> From: Mattias Rönnblom [mailto:hof...@lysator.liu.se]
> Sent: Wednesday, 10 August 2022 14.00
> 
> On 2022-08-09 19:24, Morten Brørup wrote:
> >> From: Stephen Hemminger [mailto:step...@networkplumber.org]
> >> Sent: Tuesday, 9 August 2022 17.26
> >>
> >> On Tue, 9 Aug 2022 11:46:19 +0200
> >> Morten Brørup <m...@smartsharesystems.com> wrote:
> >>
> >>>>
> >>>> I don't think memcpy() functions should have alignment
> >> requirements.
> >>>> That's not very practical, and violates the principle of least
> >>>> surprise.
> >>>
> >>> I didn't make the CPUs with these alignment requirements.
> >>>
> >>> However, I will offer optimized performance in a generic NT
> memcpy()
> >> function in the cases where the individual alignment requirements of
> >> various CPUs happen to be met.
> >>
> >> Rather than making a generic equivalent memcpy function, why not
> have
> >> something which only takes aligned data.
> >
> > Our application is copying data not meeting x86 NT load alignment
> requirements (16 byte), so the function must support that.
> Specifically, our application is copying complete or truncated IP
> packets excl. the Ethernet and VLAN headers, i.e. offset by 14, 18 or
> 22 byte from the cache line aligned packet buffer.
> >
> 
> Sure, but you can use regular loads for the non-aligned parts, and the
> you continue to use NT load for the rest of the data.
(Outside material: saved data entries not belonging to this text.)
S 11.66 0.495 7.193
S 3.273 9.542 7.261
Ta 1.278 10.801 7.419
Ta -4.636 10.819 7.614
Ta -1.639 10.668 7.901
Ta 3.343 1.967 8.094
Ta 6.692 1.963 8.078
Ta -0.022 7.618 8.105
Ta -3.277 7.658 8.126
Ta -0.02 2.089 8.2
Ta 10.066 2.128 8.165
Ta -1.639 4.812 8.249
Ta 1.697 4.772 8.273
Ta 5.002 4.785 8.349
Ta 8.318 4.793 8.265
Ta 6.664 7.64 8.619
Ta 3.332 7.567 8.704
Mo 6.367 10.731 9.14
Ta 3.64 10.73 9.296
S 0.084 9.675 9.377
S 8.425 0.756 9.483
S -3.316 9.685 9.462
S 1.585 0.791 9.607
S 5.014 0.926 9.587
S -1.643 6.787 9.747
S 3.316 3.737 9.817
S 6.712 3.734 9.801
S 9.987 3.842 9.836
S 0.026 3.853 9.835
S 1.478 6.665 9.908
S 8.499 6.706 9.884
S 11.688 1.117 10.087
S 5.032 6.535 10.115
S 6.703 9.172 10.662
S 3.269 9.1 10.792

A slab (32 S and 16 Ta atoms), relaxed in rev-vdW-DF2:
48
Lattice="13.3021 0 0 -6.6511 11.52 0 0 0 17" pbc="T T F"
S 5.004 0.958 6.933
S 8.331 0.963 6.934
S 11.641 0.968 6.942
S 6.672 3.848 6.933
S -0.001 3.854 6.933
S 3.326 3.853 6.947
S 9.99 3.85 6.922
S -1.653 6.728 6.918
S 1.662 6.734 6.933
S 8.33 6.728 6.927
S -3.313 9.602 6.927
S 0.01 9.603 6.922
S 3.331 9.615 6.942
S 6.652 9.613 6.948
S 1.664 0.969 6.95
S 4.993 6.735 6.95
Ta 0 1.946 8.501
Ta 3.364 1.915 8.5
Ta 6.664 1.926 8.499
Ta 9.973 1.957 8.5
Ta -1.668 4.829 8.5
Ta 1.657 4.817 8.501
Ta 5.023 4.789 8.5
Ta 8.345 4.813 8.501
Ta -3.3 7.679 8.501
Ta -0.016 7.689 8.5
Ta 3.315 7.687 8.501
Ta 6.695 7.672 8.501
Ta -4.948 10.546 8.501
Ta -1.647 10.547 8.5
Ta 1.64 10.565 8.5
Ta 4.993 10.571 8.505
S 1.664 0.969 10.051
S 5.005 0.958 10.066
S 8.331 0.963 10.065
S 11.641 0.972 10.063
S 6.673 3.847 10.066
S 9.99 3.849 10.078
S -0.001 3.853 10.068
S 3.326 3.853 10.053
S -1.653 6.728 10.082
S 1.662 6.734 10.068
S 4.993 6.734 10.051
S 8.33 6.728 10.075
S -3.313 9.602 10.075
S 0.01 9.604 10.078
S 3.328 9.613 10.063
S 6.655 9.611 10.06

H 2.256 0.462 18.103
C 3.929 1.839 18.23
C 3.069 3.102 18.325
C 3.146 0.623 18.716
H 5.765 2.897 18.742
H -1.194 10.751 18.673
H 5.849 1.138 19
C 5.206 2.018 19.069
H 2.741 3.245 19.357
H 2.827 0.781 19.748
H 4.936 2.157 20.118

A slab (C5H22Hf36O80), relaxed in r2SCAN+rVV10 with the first 45 atoms held:
143
Lattice="11.8704 0 0 -4.9449 11.0328 0 0 0 32" pbc="T T F"
H 5.751 0.775 5.004
H 0.148 4.439 5
H 6.411 8.122 5.001
O 6.536 0.742 5.556
O 0.933 4.409 5.553
O 7.196 8.091 5.554
H 7.313 2.317 5.789
H 1.708 5.995 5.787
H -3.897 9.674 5.787
O 7.827 3.063 6.194
O 2.221 6.74 6.193
O -3.384 10.418 6.194
O 10.59 0.437 6.717
O 4.985 4.115 6.717
O -0.62 7.793 6.717
O 4.18 0.523 6.891
O -1.425 4.201 6.891
O 4.84 7.878 6.891
O 1.743 1.992 7.309
Hf 9.5 2.307 7.263
O 8.008 5.67 7.308
Hf 3.895 5.984 7.263
O 2.403 9.348 7.307
Hf -1.71 9.662 7.263
Hf 6.26 0.164 7.485
O 8.253 0.694 7.528
Hf 3.756 2.563 7.468
Hf 0.655 3.841 7.484
O 2.648 4.372 7.528
Hf -1.849 6.241 7.467
Hf 6.92 7.519 7.484
O -2.957 8.05 7.527
Hf 4.416 9.918 7.467
Hf 0.508 0.409 7.787
Hf 6.774 4.087 7.787
Hf 1.168 7.764 7.787
O 5.817 2.115 8.188
O 0.213 5.793 8.187
O 6.478 9.47 8.187
O -0.555 2.245 8.378
O 5.71 5.923 8.378
O 0.104 9.6 8.378
O 8.502 3.201 8.729
O 2.897 6.879 8.728
O -2.708 10.556 8.728
O 3.696 2.767 9.432
O -1.902 6.444 9.434
O 4.358 10.112 9.435
O 6.611 0.143 9.787
O 1.01 3.828 9.787
O 7.273 7.515 9.8
O 0.205 0.292 9.939
O 6.468 3.982 9.944
O 0.863 7.654 9.938
Hf 5.493 1.981 10.292
Hf -0.108 5.653 10.294
Hf 6.145 9.331 10.295
Hf -0.268 2.276 10.544
Hf 0.388 9.628 10.546
O 4.223 0.412 10.609
O -1.376 4.089 10.612
Hf 5.994 5.963 10.597
O 4.883 7.769 10.621
O 9.628 1.675 10.672
Hf 8.511 3.493 10.744
O 4.024 5.361 10.696
O -1.596 9.034 10.673
Hf -2.694 10.857 10.742
Hf 2.913 7.173 10.761
Hf 8.359 0.12 10.98
Hf 2.756 3.797 10.984
Hf -2.846 7.462 10.98
O 1.768 1.791 11.345
O 8.052 5.471 11.335
O 2.42 9.145 11.36
O 7.235 1.956 11.492
O 1.637 5.636 11.504
O -3.98 9.309 11.539
O 4.545 2.998 11.836
O -1.052 6.678 11.846
O 5.211 10.344 11.852
O -0.284 2.532 12.573
O 6.021 6.242 12.623
O 0.348 9.868 12.581
O 8.807 3.515 12.91
O -2.401 10.878 12.904
O 3.209 7.213 12.969
O 8.017 0.003 13.054
O 2.401 3.641 13.07
O -3.172 7.335 13.085
Hf 1.472 1.688 13.502
Hf 7.74 5.338 13.48
Hf 2.12 9.038 13.506
O 5.594 1.368 13.733
O 0.001 5.065 13.737
Hf -3.618 9.296 13.723
Hf 7.587 1.919 13.8
Hf 4.489 3.202 13.797
Hf 2.004 5.6 13.803
Hf -1.105 6.873 13.809
Hf 5.148 10.589 13.812
O 6.276 8.755 13.869
O 0.248 0.101 13.968
Hf -1.256 3.47 14.035
O 6.516 3.743 14.009
O 0.891 7.451 14.01
Hf -0.605 10.824 14.044
Hf 4.977 7.177 14.197
O 4.066 5.178 14.326
O 9.659 1.573 14.416
O -1.622 8.918 14.449
O 3.895 9.109 14.525
O 3.259 1.651 14.571
O -2.325 5.321 14.568
O 0.424 2.715 15.099
O 6.794 6.319 15.074
O 1.057 10.067 15.102
H 0.945 3.452 15.508
H 1.578 10.822 15.491
O 7.305 1.306 15.73
O 1.73 5.054 15.739
H 6.663 5.893 15.924
O -3.866 9.111 15.887
H 8.108 1.242 16.253
H 2.537 5.076 16.263
O 4.534 7.139 16.267
H 7.104 8.912 16.316
H -3.141 8.779 16.423
H 2.104 7.62 17.096
C 4.797 8.049 17.14
O 5.754 8.839 17.06
H 2.403 9.353 17.261
C 2.434 8.397 17.787
H 3.538 5.952 18.344
C 3.84 8.108 18.329
H 1.727 8.445 18.619
H 4.264 10.178 18.823
C 3.852 6.741 19.026
C 4.262 9.2 19.305
H 4.848 6.497 19.404
H 5.266 9.02 19.693
H 3.164 6.758 19.874
H 3.565 9.23 20.145

A slab (C5H22Hf36O80), relaxed in r2SCAN+rVV10 with the first 45 atoms held:
143
Lattice="11.8704 0 0 -4.9449 11.0328 0 0 0 32" pbc="T T F"
H 5.751 0.775 5.004
H 0.148 4.439 5
H 6.411 8.122 5.001
O 6.536 0.742 5.556
O 0.933 4.409 5.553
O 7.196 8.091 5.554
H 7.313 2.317 5.789
H 1.708 5.995 5.787
H -3.897 9.674 5.787
O 7.827 3.063 6.194
O 2.221 6.74 6.193
O -3.384 10.418 6.194

Relaxed structures from a DFT study of NH2 adsorbed on fluorinated bixbyite Y2O3(111), with 3.1 bridging F per nm²

They can include metastable forms and reference structures, such as a clean host or a free molecule. Learned potentials proposed many of the starting structures, and made any amorphous part.

A slab (F12H2NO66Y48, net moment 1 μB), relaxed in r2SCAN+rVV10 with the first 43 atoms held:
129
Lattice="14.9658 0 0 -7.4829 12.9608 0 0 0 26" pbc="T T F"
F 4.047 0.017 5.001
F 12.923 3.493 5
F 5.474 9.456 5.006
F 0.049 6.609 5.212
F -1.782 9.61 5.212
F 1.732 9.696 5.212
O 3.622 6.319 5.573
O -3.82 6.661 5.574
O 0.197 12.935 5.573
O 10.936 0.109 5.799
O 9.258 3.16 5.781
O 2.113 3.43 5.799
O 5.593 3.358 5.781
O 7.597 6.435 5.781
O 9.4 9.412 5.8
Y -1.974 5.538 6.064
Y 3.67 8.479 6.064
Y -1.698 11.896 6.064
Y 3.773 2.04 6.223
Y 7.346 2.067 6.154
Y 11.31 2.242 6.223
Y 9.499 5.325 6.154
Y 5.602 5.561 6.154
Y 7.366 8.671 6.223
Y 0 8.637 6.348
Y 1.764 5.469 6.401
Y -3.626 8.694 6.401
Y 1.86 11.75 6.401
Y 0.272 2.369 6.498
Y -5.563 11.536 6.499
Y 5.291 12.004 6.497
O 1.866 0.789 6.745
O 13.347 1.215 6.743
O 7.237 10.947 6.746
O 5.519 0.789 7.097
O 11.52 4.381 7.097
O -0.263 4.499 7.071
O 5.409 7.783 7.095
O 3.713 10.479 7.072
O -3.451 10.934 7.072
O -1.658 7.551 7.281
O 1.77 7.746 7.28
O -0.112 10.617 7.281
O 7.578 2.32 8.3
O 5.686 5.231 8.304
O 9.165 5.408 8.299
O 11.034 1.948 8.458
O 3.65 2.426 8.468
O 7.758 8.581 8.46
O 2.039 5.151 8.621
O -4.037 8.613 8.618
O 1.999 12.154 8.614
O 0.25 2.138 8.719
O -5.748 11.668 8.72
O 5.503 12.101 8.714
Y 2.116 0.933 9.101
Y 13.094 1.364 9.091
Y 7.234 10.656 9.095
Y 5.633 1.34 9.186
Y 10.989 4.209 9.187
Y 5.821 7.409 9.187
Y 0.005 4.319 9.303
Y 7.481 4.323 9.341
Y -3.738 10.784 9.293
Y 3.736 10.806 9.295
Y 9.144 1.229 9.458
Y 3.963 4.424 9.484
Y 1.869 7.288 9.508
Y 9.332 7.306 9.46
Y -2.104 7.686 9.518
Y 0.239 10.946 9.506
O -0.232 6.48 9.89
O 1.98 9.521 9.87
O -1.74 9.914 9.881
O 4.033 0.005 9.987
O 12.935 3.48 9.985
O 5.479 9.46 9.993
O 7.205 0.064 10.173
O 11.31 6.211 10.176
O 3.927 6.684 10.178
O 5.791 3.231 10.378
O 9.272 3.403 10.373
O 7.378 6.331 10.377
O 13.178 0.867 11.313
O 1.662 1.09 11.345
O 7.612 10.976 11.326
O 9.552 0.853 11.549
O 0.265 4.117 11.52
O -4.033 10.648 11.518
O 3.767 11.131 11.513
O 3.45 4.257 11.598
O 9.448 7.848 11.55
O 1.629 7.483 11.807
O -1.837 7.822 11.849
O 0.219 10.655 11.833
Y -0.204 6.237 12.137
Y 2.181 9.64 12.106
Y -1.934 10.028 12.11
Y -1.767 3.162 12.194
Y 5.622 9.857 12.2
Y -3.864 12.873 12.18
Y 7.475 12.959 12.245
Y 3.63 6.426 12.398
Y -3.747 6.599 12.405
Y 0.108 12.918 12.4
Y 11.307 0.153 12.544
Y 9.364 3.071 12.524
Y 5.474 3.342 12.521
Y 7.632 6.578 12.527
Y 9.177 9.713 12.55
Y 1.936 3.089 12.606
O -2.084 5.204 12.813
O 4.015 8.559 12.821
O -1.93 12.157 12.816
O 7.365 2.198 12.897
O 9.388 5.282 12.892
O 5.699 5.504 12.907
O 3.861 1.936 13.057
O 11.353 2.31 13.058
O 7.284 8.682 13.063
F -0.122 1.999 13.375
F 5.75 11.895 13.398
F -5.695 11.994 13.409
F 1.812 5.332 13.492
F -3.968 8.677 13.584
F 2.015 12.041 13.57
N 2.438 2.658 14.944
H 2.459 1.713 15.324
H 3.13 3.181 15.48

A slab (F12H2NO66Y48, net moment 1 μB), relaxed in r2SCAN+rVV10 with the first 43 atoms held:
129
Lattice="14.9658 0 0 -7.4829 12.9608 0 0 0 26" pbc="T T F"
F 4.047 0.017 5.001
F 12.923 3.493 5
F 5.474 9.456 5.006
F 0.049 6.609 5.212
F -1.782 9.61 5.212
F 1.732 9.696 5.212
O 3.622 6.319 5.573
O -3.82 6.661 5.574
O 0.197 12.935 5.573
O 10.936 0.109 5.799
O 9.258 3.16 5.781
O 2.113 3.43 5.799
O 5.593 3.358 5.781
O 7.597 6.435 5.781
O 9.4 9.412 5.8
Y -1.974 5.538 6.064
Y 3.67 8.479 6.064
Y -1.698 11.896 6.064
Y 3.773 2.04 6.223
Y 7.346 2.067 6.154
Y 11.31 2.242 6.223
Y 9.499 5.325 6.154
Y 5.602 5.561 6.154
Y 7.366 8.671 6.223
Y 0 8.637 6.348
Y 1.764 5.469 6.401
Y -3.626 8.694 6.401
Y 1.86 11.75 6.401
Y 0.272 2.369 6.498
Y -5.563 11.536 6.499
Y 5.291 12.004 6.497
O 1.866 0.789 6.745
O 13.347 1.215 6.743
O 7.237 10.947 6.746
O 5.519 0.789 7.097
O 11.52 4.381 7.097
O -0.263 4.499 7.071
O 5.409 7.783 7.095
O 3.713 10.479 7.072
O -3.451 10.934 7.072
O -1.658 7.551 7.281
O 1.77 7.746 7.28
O -0.112 10.617 7.281
O 7.578 2.32 8.3
O 5.701 5.233 8.302
O 9.168 5.407 8.304
O 11.039 1.946 8.457
O 3.652 2.425 8.462
O 7.761 8.583 8.464
O 2.038 5.149 8.617
O -4.041 8.616 8.621
O 1.997 12.146 8.612
O 0.249 2.142 8.717
O -5.748 11.67 8.716
O 5.496 12.104 8.715
Y 2.119 0.932 9.097
Y 13.097 1.364 9.095
Y 7.232 10.66 9.091
Y 5.635 1.338 9.188
Y 10.989 4.21 9.186
Y 5.834 7.407 9.195
Y 0.002 4.321 9.297
Y -3.743 10.79 9.298
Y 3.732 10.799 9.291
Y 9.144 1.224 9.444
Y 7.483 4.33 9.363
Y 3.974 4.425 9.46
Y 1.876 7.277 9.508
Y 9.321 7.302 9.478
Y -2.112 7.697 9.506
Y 0.239 10.941 9.505
O -0.238 6.487 9.884
O 1.976 9.505 9.877
O -1.742 9.921 9.881
O 4.03 0.011 9.995
O 12.936 3.481 9.995
O 5.474 9.467 9.979
O 7.208 0.056 10.171
O 11.317 6.214 10.172
O 3.931 6.684 10.174
O 5.789 3.224 10.38
O 9.279 3.385 10.364
O 7.387 6.332 10.395
O 13.191 0.879 11.326
O 1.652 1.101 11.329
O 7.611 11.003 11.312
O 9.559 0.847 11.54
O 0.272 4.132 11.515
O -4.032 10.649 11.524
O 3.747 11.13 11.509
O 3.445 4.258 11.553
O 9.461 7.848 11.57
O 1.629 7.444 11.836
O -1.846 7.83 11.846
O 0.22 10.646 11.839
Y -0.229 6.25 12.115
Y 2.179 9.618 12.106
Y -1.939 10.041 12.109
Y -1.759 3.162 12.201
Y 5.61 9.869 12.181
Y -3.864 12.901 12.201
Y 0.001 0.004 12.253
Y 3.65 6.407 12.402
Y -3.74 6.607 12.391
Y 0.11 12.907 12.4
Y 11.314 0.143 12.546
Y 9.368 3.009 12.499
Y 1.961 3.09 12.548
Y 5.457 3.319 12.529
Y 9.169 9.721 12.544
Y 7.622 6.598 12.616
O -2.08 5.205 12.823
O 9.44 5.218 12.804
O 4.015 8.55 12.805
O -1.929 12.166 12.814
O 7.36 2.178 12.893
O 5.693 5.486 12.908
O 7.259 8.721 13.006
O 3.806 1.966 13.061
O 11.365 2.294 13.067
F -0.055 2.036 13.401
F 5.745 11.902 13.394
F -5.697 11.993 13.399
F 1.923 5.196 13.567
F -3.985 8.667 13.626
F 2.014 12.064 13.582
N 8.856 6.588 14.764
H 9.656 7.195 14.964
H 9.009 5.743 15.312

A slab (F12H2NO66Y48, net moment 1 μB), relaxed in r2SCAN+rVV10 with the first 43 atoms held:
129
Lattice="14.9658 0 0 -7.4829 12.9608 0 0 0 26" pbc="T T F"
F 4.047 0.017 5.001
F 12.923 3.493 5
F 5.474 9.456 5.006
F 0.049 6.609 5.212
F -1.782 9.61 5.212
F 1.732 9.696 5.212
O 3.622 6.319 5.573
O -3.82 6.661 5.574
O 0.197 12.935 5.573
O 10.936 0.109 5.799
O 9.258 3.16 5.781
O 2.113 3.43 5.799
O 5.593 3.358 5.781
O 7.597 6.435 5.781
O 9.4 9.412 5.8
Y -1.974 5.538 6.064
Y 3.67 8.479 6.064
Y -1.698 11.896 6.064
Y 3.773 2.04 6.223
Y 7.346 2.067 6.154
Y 11.31 2.242 6.223
Y 9.499 5.325 6.154
Y 5.602 5.561 6.154
Y 7.366 8.671 6.223
Y 0 8.637 6.348
Y 1.764 5.469 6.401
Y -3.626 8.694 6.401
Y 1.86 11.75 6.401
Y 0.272 2.369 6.498
Y -5.563 11.536 6.499
Y 5.291 12.004 6.497
O 1.866 0.789 6.745
O 13.347 1.215 6.743
O 7.237 10.947 6.746
O 5.519 0.789 7.097
O 11.52 4.381 7.097
O -0.263 4.499 7.071
O 5.409 7.783 7.095
O 3.713 10.479 7.072
O -3.451 10.934 7.072
O -1.658 7.551 7.281
O 1.77 7.746 7.28
O -0.112 10.617 7.281
O 7.58 2.32 8.298
O 5.696 5.234 8.299
O 9.162 5.405 8.296
O 11.041 1.947 8.458
O 3.65 2.422 8.46
O 7.751 8.585 8.46
O 2.035 5.148 8.615
O -4.043 8.622 8.618
O 2.002 12.147 8.614
O 0.249 2.14 8.719
O -5.746 11.665 8.723
O 5.497 12.101 8.719
Y 2.117 0.927 9.099
Y 13.097 1.363 9.098
Y 7.234 10.658 9.099
Y 5.632 1.337 9.186
Y 10.99 4.213 9.187
Y 5.817 7.412 9.188
Y 0.002 4.317 9.299
Y 7.481 4.32 9.346
Y -3.727 10.789 9.317
Y 3.734 10.804 9.3
Y 9.15 1.231 9.447
Y 3.971 4.421 9.453
Y 1.868 7.27 9.504
Y 9.324 7.307 9.453
Y -2.124 7.705 9.511
Y 0.234 10.944 9.496
O -0.246 6.487 9.873
O 1.976 9.498 9.877
O -1.727 9.92 9.894
O 4.03 0.011 9.996
O 12.939 3.48 9.995
O 5.473 9.465 9.998
O 7.214 0.064 10.161
O 11.295 6.212 10.165
O 3.922 6.684 10.172
O 5.788 3.224 10.373
O 9.277 3.404 10.371
O 7.373 6.332 10.372
O 13.184 0.877 11.332
O 1.646 1.093 11.329
O 7.601 10.983 11.332
O 9.564 0.863 11.537
O 0.271 4.146 11.527
O 3.441 4.249 11.54
O 9.431 7.851 11.54
O -4.026 10.647 11.545
O 3.743 11.123 11.533
O 1.615 7.427 11.849
O -1.882 7.814 11.811
O 0.261 10.687 11.825
Y -0.275 6.265 12.094
Y 2.188 9.59 12.097
Y -1.759 3.161 12.203
Y 5.619 9.857 12.205
Y -1.913 10.023 12.184
Y -3.861 12.892 12.203
Y 7.48 12.959 12.259
Y 7.594 0.003 12.388
Y 3.645 6.387 12.405
Y -3.775 6.604 12.398
Y 9.37 3.081 12.522
Y 5.452 3.319 12.522
Y 7.618 6.578 12.522
Y 11.3 0.159 12.555
Y 1.963 3.086 12.552
Y 9.178 9.713 12.554
O -2.107 5.202 12.809
O 4.016 8.536 12.813
O -1.912 12.193 12.798
O 7.367 2.214 12.883
O 9.374 5.284 12.887
O 5.693 5.486 12.886
O 3.806 1.964 13.059
O 11.358 2.315 13.063
O 7.274 8.681 13.062
F -0.056 2.031 13.401
F 5.741 11.897 13.402
F -5.703 11.992 13.404
F 2.009 5.158 13.614
F -4.01 8.64 13.597
F 1.971 12.14 13.633
N -0.34 9.646 14.108
H 0.25 8.86 14.398
H 0.076 10.472 14.544

A slab (F12H2NO66Y48, net moment 1 μB), relaxed in r2SCAN+rVV10 with the first 43 atoms held:
129
Lattice="14.9658 0 0 -7.4829 12.9608 0 0 0 26" pbc="T T F"
F 4.047 0.017 5.001
F 12.923 3.493 5
F 5.474 9.456 5.006
F 0.049 6.609 5.212
F -1.782 9.61 5.212
F 1.732 9.696 5.212
O 3.622 6.319 5.573
O -3.82 6.661 5.574
O 0.197 12.935 5.573
O 10.936 0.109 5.799
O 9.258 3.16 5.781
O 2.113 3.43 5.799
O 5.593 3.358 5.781
O 7.597 6.435 5.781
O 9.4 9.412 5.8
Y -1.974 5.538 6.064
Y 3.67 8.479 6.064
Y -1.698 11.896 6.064
Y 3.773 2.04 6.223
Y 7.346 2.067 6.154
Y 11.31 2.242 6.223
Y 9.499 5.325 6.154
Y 5.602 5.561 6.154
Y 7.366 8.671 6.223
Y 0 8.637 6.348
Y 1.764 5.469 6.401
Y -3.626 8.694 6.401
Y 1.86 11.75 6.401
Y 0.272 2.369 6.498
Y -5.563 11.536 6.499
Y 5.291 12.004 6.497
O 1.866 0.789 6.745
O 13.347 1.215 6.743
O 7.237 10.947 6.746
O 5.519 0.789 7.097
O 11.52 4.381 7.097
O -0.263 4.499 7.071
O 5.409 7.783 7.095
O 3.713 10.479 7.072
O -3.451 10.934 7.072
O -1.658 7.551 7.281
O 1.77 7.746 7.28
O -0.112 10.617 7.281
O 7.584 2.319 8.3
O 5.705 5.236 8.302
O 9.168 5.416 8.305
O 11.037 1.942 8.459
O 3.654 2.43 8.459
O 7.765 8.58 8.468
O 2.042 5.15 8.615
O -4.041 8.617 8.621
O 1.997 12.142 8.619
O 0.249 2.14 8.714
O -5.751 11.673 8.715
O 5.498 12.099 8.717
Y 2.119 0.934 9.092
Y 13.095 1.361 9.09
Y 7.236 10.657 9.094
Y 5.636 1.34 9.187
Y 10.992 4.217 9.192
Y 5.832 7.413 9.185
Y 0.005 4.319 9.293
Y 7.487 4.322 9.346
Y -3.734 10.798 9.29
Y 3.732 10.799 9.297
Y 9.146 1.218 9.451
Y 3.975 4.427 9.459
Y 1.876 7.279 9.507
Y 9.349 7.303 9.491
Y -2.114 7.685 9.518
Y 0.226 10.93 9.518
O -0.23 6.483 9.881
O 1.977 9.507 9.884
O -1.754 9.911 9.895
O 4.032 0.025 9.985
O 12.94 3.474 9.986
O 5.481 9.461 9.995
O 7.206 0.051 10.172
O 11.311 6.21 10.177
O 3.936 6.687 10.172
O 5.795 3.23 10.378
O 9.276 3.395 10.373
O 7.389 6.338 10.388
O 13.184 0.872 11.326
O 1.647 1.098 11.326
O 7.609 10.983 11.328
O 9.555 0.845 11.547
O 0.279 4.119 11.505
O -4.066 10.689 11.484
O 3.759 11.123 11.52
O 3.447 4.259 11.553
O 9.473 7.837 11.607
O 1.638 7.443 11.834
O -1.828 7.811 11.848
O 0.207 10.633 11.852
Y -0.22 6.24 12.114
Y 2.174 9.62 12.113
Y -1.994 10.025 12.139
Y -1.756 3.153 12.188
Y 5.619 9.857 12.2
Y -3.869 12.909 12.189
Y 14.964 0 12.252
Y 3.646 6.408 12.398
Y 0.099 12.891 12.4
Y 11.309 0.144 12.549
Y 9.351 3.019 12.509
Y 1.96 3.088 12.545
Y 5.458 3.318 12.527
Y -3.711 6.633 12.482
Y 7.616 6.587 12.531
Y 9.185 9.742 12.542
O -2.063 5.184 12.797
O 4.021 8.547 12.816
O -1.944 12.161 12.81
O 7.351 2.168 12.891
O 9.343 5.231 12.885
O 5.699 5.492 12.9
O 3.806 1.971 13.059
O 11.356 2.306 13.075
O 7.288 8.691 13.067
F -0.056 2.027 13.399
F 5.749 11.897 13.4
F -5.701 12.001 13.402
F -3.814 8.9 13.503
F 1.911 5.196 13.561
F 2.016 12.05 13.581
N 10.711 6.042 14.794
H 10.994 5.082 14.997
H 9.944 6.252 15.431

I suspect there
> is
> no point in doing NT loads for data on the same cache line that you've
> done regular loads for, so you might as well treat the alignment
> requirements as 64 byte, not 16.

I'm NT loading from the aligned address preceding the source address, and when 
NT storing these data, I'm skipping past the initial few bytes that were too 
many.

In some scenarios, the lcore capturing the packets has not touched the packet 
data at all, so not even the Ethernet header is in its data cache. Remember, 
not all applications are run-to-completion, so the capturing lcore might not 
access the packet header, but only the mbuf structure.

> 
> >> And to avoid user confusion
> >> change the name to be something not suggestive of memcpy.
> >>
> >> Maybe rte_non_cache_copy()?
> >>
> >> Want to avoid the naive user just doing s/memcpy/rte_memcpy_nt/ and
> >> expect
> >> everything to work.
> >
> > I see the risk you point out here... But it's not advertised in
> presentations, whitepapers and elsewhere like rte_memcpy() having much
> better performance than classic memcpy(), which might lead to that
> misconception. So the probability should be low.